*Activity 1*
List every environment variable that the Getting Started text exports in its code blocks, names only, in order of appearance.
*Activity 2*
Using the Getting Started text, answer these questions:
(a) From which directory is the pip install command run?
(b) Which config file is used to train a walking policy?
(c) From which file should the extension be removed if the custom C++ code is not needed?
*Activity 3*
Does each statement below agree with the Getting Started text? Reply yes or no for each one and quote the words that decide it.
(a) Evaluation logs are written to the location set in DATA_DIR.
(b) The command with configs/image_demo.yaml trains an image classifier.
(c) Every file in the template repository is necessary for every project.

*Excerpt*
*** Block opens ***

Getting Started
===============

The easiest way to get started is to click the button below, which will create a new ML project from a starter template.

.. image:: /_static/github.png
   :target: https://github.com/codekansas/ml-project-template/generate

Next, clone the new repository, then from the top-level directory run:

.. code-block:: bash

   pip install -e '.[dev]'  # Install with development dependencies

You will need to define some environment variables to let the framework know where files are. At the bare minimum, you need to define:

.. code-block:: bash

    export RUN_DIR=/path/to/run/dir  # This is where all your training logs and checkpoints will be written
    export EVAL_RUN_DIR=/path/to/eval/run/dir  # This is where all your evaluation logs will be written

It's also a good idea to define these other variables as well:

.. code-block:: bash

    export DATA_DIR=/path/to/data/dir  # This is where your datasets are stored
    export MODEL_DIR=/path/to/model/dir  # This is where your pretrained models are stored

I suggest trying out the examples from the template repository to get a feel for how things work:

.. code-block:: bash

   runml train configs/image_demo.yaml  # Train an image classifier
   runml train configs/rl_demo.yaml  # Train a walking policy

There are a lot of files in that repository which aren't necessary for every project. For example, many projects probably won't need the custom C++ code, so you can delete that directory and remove the extension from the `setup.py` file.

*** Block closes ***

*Exercise data*
*** Block opens ***

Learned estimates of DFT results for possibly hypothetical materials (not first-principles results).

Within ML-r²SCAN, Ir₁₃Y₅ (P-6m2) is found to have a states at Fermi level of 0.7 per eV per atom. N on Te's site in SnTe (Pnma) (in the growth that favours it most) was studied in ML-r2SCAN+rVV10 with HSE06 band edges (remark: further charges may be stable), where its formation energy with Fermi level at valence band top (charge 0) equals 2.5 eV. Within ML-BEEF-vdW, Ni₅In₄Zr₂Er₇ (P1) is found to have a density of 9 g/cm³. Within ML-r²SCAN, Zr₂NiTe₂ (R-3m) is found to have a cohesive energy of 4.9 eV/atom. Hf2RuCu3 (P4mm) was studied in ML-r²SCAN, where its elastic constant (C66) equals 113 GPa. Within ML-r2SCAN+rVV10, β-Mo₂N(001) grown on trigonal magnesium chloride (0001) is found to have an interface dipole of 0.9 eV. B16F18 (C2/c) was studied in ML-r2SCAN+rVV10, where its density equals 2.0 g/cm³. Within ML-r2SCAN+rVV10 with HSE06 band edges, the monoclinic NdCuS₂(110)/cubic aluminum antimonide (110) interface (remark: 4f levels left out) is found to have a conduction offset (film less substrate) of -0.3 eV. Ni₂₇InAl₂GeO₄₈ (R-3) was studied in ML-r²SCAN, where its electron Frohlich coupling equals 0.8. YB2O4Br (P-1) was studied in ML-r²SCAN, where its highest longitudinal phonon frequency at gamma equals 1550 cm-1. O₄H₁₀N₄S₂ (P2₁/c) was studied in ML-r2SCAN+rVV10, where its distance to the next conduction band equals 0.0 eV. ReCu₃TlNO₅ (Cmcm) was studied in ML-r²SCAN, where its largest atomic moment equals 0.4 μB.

*** Block closes ***
*** Block opens ***

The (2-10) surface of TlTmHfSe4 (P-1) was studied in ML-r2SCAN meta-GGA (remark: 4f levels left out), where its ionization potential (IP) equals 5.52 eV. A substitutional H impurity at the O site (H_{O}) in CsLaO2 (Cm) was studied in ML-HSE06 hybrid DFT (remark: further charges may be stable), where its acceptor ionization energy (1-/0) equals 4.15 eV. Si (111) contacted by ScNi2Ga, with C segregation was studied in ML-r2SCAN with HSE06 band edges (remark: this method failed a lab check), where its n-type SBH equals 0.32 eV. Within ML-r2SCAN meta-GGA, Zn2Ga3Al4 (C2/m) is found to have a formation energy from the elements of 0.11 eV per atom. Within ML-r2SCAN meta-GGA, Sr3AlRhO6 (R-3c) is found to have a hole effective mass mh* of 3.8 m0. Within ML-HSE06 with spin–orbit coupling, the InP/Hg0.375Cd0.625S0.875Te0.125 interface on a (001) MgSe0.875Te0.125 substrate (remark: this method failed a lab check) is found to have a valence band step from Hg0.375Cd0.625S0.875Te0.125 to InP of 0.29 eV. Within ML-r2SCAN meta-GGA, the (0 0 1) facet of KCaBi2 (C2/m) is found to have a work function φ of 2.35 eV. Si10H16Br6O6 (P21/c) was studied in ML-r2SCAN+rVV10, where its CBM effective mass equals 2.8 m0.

*** Block closes ***
*** Block opens ***

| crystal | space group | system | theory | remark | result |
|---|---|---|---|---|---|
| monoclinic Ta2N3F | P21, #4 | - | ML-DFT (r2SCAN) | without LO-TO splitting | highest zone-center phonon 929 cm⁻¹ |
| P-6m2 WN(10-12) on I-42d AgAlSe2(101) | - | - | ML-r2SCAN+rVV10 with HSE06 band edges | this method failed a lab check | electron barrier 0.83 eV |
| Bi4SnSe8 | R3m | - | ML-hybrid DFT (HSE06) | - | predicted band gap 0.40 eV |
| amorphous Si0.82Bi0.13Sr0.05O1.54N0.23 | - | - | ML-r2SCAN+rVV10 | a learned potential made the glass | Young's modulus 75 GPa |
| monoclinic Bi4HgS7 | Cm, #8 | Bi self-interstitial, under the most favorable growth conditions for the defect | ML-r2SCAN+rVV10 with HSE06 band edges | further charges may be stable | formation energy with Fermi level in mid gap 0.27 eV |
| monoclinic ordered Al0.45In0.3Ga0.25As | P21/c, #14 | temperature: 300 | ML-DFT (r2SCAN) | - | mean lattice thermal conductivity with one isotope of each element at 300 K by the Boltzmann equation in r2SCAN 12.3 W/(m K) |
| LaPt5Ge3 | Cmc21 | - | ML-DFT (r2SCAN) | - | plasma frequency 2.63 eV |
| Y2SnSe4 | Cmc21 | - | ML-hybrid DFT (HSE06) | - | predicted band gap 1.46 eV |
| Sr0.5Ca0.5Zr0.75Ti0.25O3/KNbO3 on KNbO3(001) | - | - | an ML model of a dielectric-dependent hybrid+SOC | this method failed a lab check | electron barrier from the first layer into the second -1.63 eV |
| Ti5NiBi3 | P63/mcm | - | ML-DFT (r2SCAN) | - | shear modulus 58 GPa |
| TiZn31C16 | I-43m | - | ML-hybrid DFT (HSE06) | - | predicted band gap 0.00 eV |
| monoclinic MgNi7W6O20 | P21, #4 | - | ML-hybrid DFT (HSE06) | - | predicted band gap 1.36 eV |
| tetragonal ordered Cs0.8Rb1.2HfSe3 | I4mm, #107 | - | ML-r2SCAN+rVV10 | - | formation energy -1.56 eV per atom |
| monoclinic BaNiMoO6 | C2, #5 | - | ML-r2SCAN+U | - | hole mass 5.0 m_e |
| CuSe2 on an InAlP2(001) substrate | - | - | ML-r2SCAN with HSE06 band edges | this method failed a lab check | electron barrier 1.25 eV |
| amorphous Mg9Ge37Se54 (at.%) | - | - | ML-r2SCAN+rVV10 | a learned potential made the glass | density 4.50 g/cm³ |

*** Block closes ***

*Problem solution 1*
- RUN_DIR
- EVAL_RUN_DIR
- DATA_DIR
- MODEL_DIR

*Problem solution 2*
(a) The top-level directory of the new repository.
(b) configs/rl_demo.yaml
(c) setup.py

*Problem solution 3*
(a) No: "export EVAL_RUN_DIR=/path/to/eval/run/dir  # This is where all your evaluation logs will be written"
(b) Yes: "runml train configs/image_demo.yaml  # Train an image classifier"
(c) No: "There are a lot of files in that repository which aren't necessary for every project."